Iran’s deputy foreign minister has asserted that contrary to the prevalent propaganda, the refugee trend in recent years has been in-bound into Iran, rather than outbound. Hassan Ghashghavi at the same time acknowledged that many Iranians had left the country in the aftermath of the controversial 2009 presidential elections adding that those who emigrated were from the political sectors of society. He declared the political sector to be between 50,000 to 100,000 people, adding that they constituted an “irrelevant” size. He even said that many of those who had emigrated after the events returned to Iran after a few months.

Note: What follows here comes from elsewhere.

Simulation summary

At the r2SCAN with spin–orbit coupling level, Li2Pd(OH)6 (P-3) shows a r2SCAN+SOC band gap of 2.45 eV. At the r2SCAN+rVV10 level, monoclinic HfI₂Cl₂ (P2/c) shows a formation energy from the elements of -1.59 eV/atom. At the r2SCAN level, Mo2Ni9Zn (P4/mmm) shows a mean Bader atomic volume of molybdenum of 12.8 Å^3, a mean Bader atomic volume of nickel of 11.2 Å^3 and a mean Bader atomic volume of zinc of 10.7 Å^3. At the r2SCAN+U level, monoclinic RbK₂GdCr₂O₈ (C2) shows a m*_DOS (electrons) of 7.5 m_0, a N_C (300 K) of 5.1e+20 cm^-3, a separation between the lowest conduction band and the next one of the same spin of 0.01 eV, an exchange splitting between the conduction band minima of the two spin channels of 0.79 eV, a hole effective mass m_p* of 5.8 m_0 and a hole DOS effective mass of 7.7 m_0. At the r2SCAN+rVV10 level, the 121Sb Mössbauer effect in trigonal CsK₂Sb₂Br₉ (P3̄m1) shows a Sb isomer shift relative to InSb of -8.69 mm/s, an antimony nuclear quadrupole coupling e²Qq of 1.71 mm/s, a V_zz(Sb) of -3.90 ×10²¹ V/m² and an asymmetry parameter of the electric field gradient at Sb of 0.00. At the r2SCAN+rVV10 level, trigonal Cs₂RbSb₂Cl₉ (P3̄m1) shows a splitting of the top two valence bands of 1.92 eV. At the r2SCAN level, the 121Sb Mössbauer effect in orthorhombic Ba₃Cr₂SbO₉ (Ama2) shows a Sb isomer shift relative to InSb of 8.61 mm/s, an antimony nuclear quadrupole coupling e²Qq of 0.57 mm/s, a V_zz(Sb) of -1.31 ×10²¹ V/m² and an asymmetry parameter of the electric field gradient at Sb of 0.80. At the r2SCAN level, BaLaPd2Zn2 (P-3m1) shows an average Bader charge of Ba of 1.23 e, an average Bader charge of La of 1.49 e, an average Bader charge of Pd of -1.15 e and an average Bader charge of Zn of -0.20 e. At the r2SCAN level, Ba3CaSn2 (Ibam) shows a bulk-to-shear modulus ratio of 1.65, a longitudinal acoustic velocity of 2.84 km s⁻¹, a v_t of 1.64 km s⁻¹, an average acoustic velocity of 1.82 km s⁻¹, a characteristic Debye temperature Θ of 155 K and a κ_L,min of 0.28 W/m·K. At the r2SCAN+rVV10 level, tetragonal ordered Mg₀.₂₅Zn₀.₇₅Te (I4̄2m) shows an average Bader charge of Mg of 1.60 e, an average Bader charge of Zn of 0.61 e and an average Bader charge of Te of -0.85 e. According to r2SCAN+rVV10 shifted to the HSE06 gap, RbTiSe3 (P-1) has a refractive index n for 589 nm light polarised nearly perpendicular to (010) of 2.55, a refractive index at 589 nm at 6° to the c axis of 3.22 and a refractive index at 589 nm in a direction 19° from the a axis of 4.53. Experimentally, NpI3 (Cmcm) has a density of 6.82 g/cm³ (orthorhombic). According to r2SCAN+rVV10, orthorhombic NpI₃ (neptunium iodide) (Cmcm) has a modulus of rigidity of 12.5 GPa, a modulus of elasticity of 31.3 GPa, a Poisson ratio (ν) of 0.25, a density of 6.79 g/cm3, a bulk modulus B of 18.8 GPa and a universal anisotropy factor A_U of 1.4. At the r2SCAN level, D03 Ni₃Sb shows a Re ε_r at 633 nm wavelength of -2.0 and an imaginary permittivity ε″ at 633 nm of 8.1. According to r2SCAN, RbK2TcO4 (I-42m) has an absolute value of the nuclear quadrupole coupling constant of potassium of 2.92 MHz, a highest K NQR frequency of 1.46 MHz, a V_zz(Tc) of 6.10 ×10²¹ V/m², an asymmetry parameter of the electric field gradient at Tc of 0.00, an absolute value of the nuclear quadrupole coupling constant of technetium of 19.0 MHz and a highest Tc NQR frequency of 3.17 MHz. According to r2SCAN, orthorhombic intermetallic BaEuAg₂ (Pmn2₁) has a N_5d(E_F) of Ba in states/(eV·Ba atom) of 0.85, a N_5d(E_F) of Eu in states/(eV·Eu atom) of 0.72, a N_4f(E_F) of Eu in states/(eV·Eu atom) of 0.21 and a N_4d(E_F) of Ag in states/(eV·Ag atom) of 0.026. At the r2SCAN+rVV10 level, triclinic C₉H₁₁N₃O₂ (P1̄) shows a volume of 8.7 Å³/atom. At the r2SCAN level, monoclinic ordered CaHf₀.₅Zr₀.₅As₂ (P2/m) shows a Re ε_r at 633 nm wavelength of 2.7 and an imaginary permittivity ε″ at 633 nm of 16. According to r2SCAN, cubic intermetallic ScNiPtIn (F4̄3m) has a Fermi-level density of states of 0.46 per eV per atom. According to r2SCAN, monoclinic K₄TcO₄ (potassium technetium oxide) (C2/m) has a shortest Tc–O distance of 1.89 angstrom and a shortest K–O distance of 2.64 angstrom. At the r2SCAN level, AgMnSnS4 (Imma) shows a magnetic moment of 0.00 μB per atom. At the r2SCAN level, Y2Cu (Pnma) shows an imaginary part of the interband dielectric function at 3 eV of 9.8 and an imaginary part of the interband dielectric function at 5 eV of 5.3. According to r2SCAN+U, YBi2NiO6 (R3) has a Ni 3d orbital occupancy per atom of 8.2, a centre of gravity of the occupied Ni 3d states with respect to the top of the valence band of -3.03 eV, an O 2p orbital occupancy per atom of 5.0 and a centre of gravity of the occupied O 2p states with respect to the top of the valence band of -2.87 eV. According to HSE06, monoclinic C₁₁H₂₀N₂O₂ (Pc) has a computed E_g of 6.02 eV. At the r2SCAN level, tetragonal ordered Mg₀.₅Zn₀.₅Zr₂ (P4/mmm) shows an absorption cross section per unit volume of a small sphere in water from 400 to 700 nm of 14 μm²/μm³ and an absorption cross section per unit volume of a small sphere in water from 700 to 1350 nm of 4.3 μm²/μm³.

Atmosphere of Fear Has Been Created by Opposition Bent on Overthrow
Speaking to Shargh newspaper about Iranian emigrants, Ghashghavi generally repeated what the judiciary has officially announced about Iranians leaving the country, remarks that contradicted president Rouhani’s campaign promises. Rouhani has said that it is the natural right of every Iranian to visit Iran while Ghashghavi said, in the interview, “We look at this issue from a legal perspective. Any Iranian national who is charged with a criminal offense, whether s/he is in Iran our outside, should expect to be tried. It makes no difference whether he is outside the country or inside. Everybody else who is not under legal pursuit is free to visit his birthplace.”
He continued, “We do not have a legal banned entry category. But if a person has committed a crime, it is obvious that if the relevant authorities gain access to him, they will be prosecuted. The atmosphere that the opposition, particularly the opposition that strives to overthrown the regime, and foreign radio stations have created is that of unrealistic fear. A person may have been outside the country for 30 years and because he has no criminal record, he will not have a case against him. He has no problem returning to Iran. Still, if someone has an issue about leaving the country, s/he can ask us. We will inquire from the relevant authorities and they will provide us with the right answer.” “This fear is self-created and has no foundations,” he said.
Addressing another issue that is mentioned in the emigre community, Ghashghavi said, “Nobody is after trapping a person,” and mentioned some cases where an Iranian had been told that if he returned to Iran he would “have problems.” “We do not lie to people because if we did, then the reputation of the foreign ministry would be undermined,” he continued. He even provided an email address (firstname.lastname@example.org) to direct such questions.
But what perhaps was more surprising in Ghashghavi’s interview was his claim that in the last ten to eleven years, the trend of Iranian refugees had changed direction so that more Iranians had been returning to Iran rather than leaving their homeland. “Certainly some people left the country after 2009. But they belonged to the political section of society. For example, from amongst five million Iranians outside the country, only between 50,000 to 100,000 left it because of political reasons, not economic or cultural reasons. But I do not have official and definitive figures on this,” he continued. He repeatedly said that in the last 15 years, more Iranians returned to the country than the number of those who emigrated.
He then threw another bombshell by saying, “From amongst the five million Iranians outside the country, 50,000 to 100,000 is not a large number. Even if we accept that there were waves and waves of such political departures, their total numbers are not high to be relevant. Different interpretations are presented over the nature of protests related to the 2009 presidential elections but if the wave of emigrants grew in the first, second or third months, this did not continue till the end. Some left and stayed, whose number is between 50,000 and 100,000, and some returned after a stay of a few months.”
There Are No Bans on Entering Iran; Wanted List Exists
President Rouhani had promised during his election campaign that he would facilitate the return of Iranians who had left the country. He continued to express this goal even after he was sworn in and after the first joint session of the cabinet and the Majlis announced, “One of our capital resources are the Iranians living outside the country. The Majlis and the government should work together to facilitate their return.” This message was even published on his Twitter account and was widely circulated.
When he was in the US to attend the annual UN General Assembly meeting also Rouhani met with a group of Iranians and stressed that “The administration of foresight and hope (the name he has given to his administration) views it as its duty to facilitate the travel of Iranians to their homeland. It is the natural right of every Iranian to visit his motherland. We do not have the right to deny an Iranian the right to visit his homeland.” When he said, “Iran belongs to Iranians. It belongs to all Iranians. The government is not their guardian. If I wanted to convey your message to Iran perhaps the most important one would be to say that visiting Iran is our natural right,” the attendees displayed an unusual show of enthusiasm.
A month after these remarks, Ghashghavi announced the creation of a special committee for the return of political activists to Iran. According to him, the group comprised of representatives from different government agencies, including those of intelligence and foreign affairs.
The judiciary branch of government has also announced that any person who has committed a crime is a wanted individual who will be arrested and prosecuted on his return, and that there is no list that bans any Iranians from returning to their country. Its spokesperson, Gholam-Hossein Mohseni Ejei has also expressly declared that any person who committed crimes against people or the regime during the 2009 events would be arrested on their return.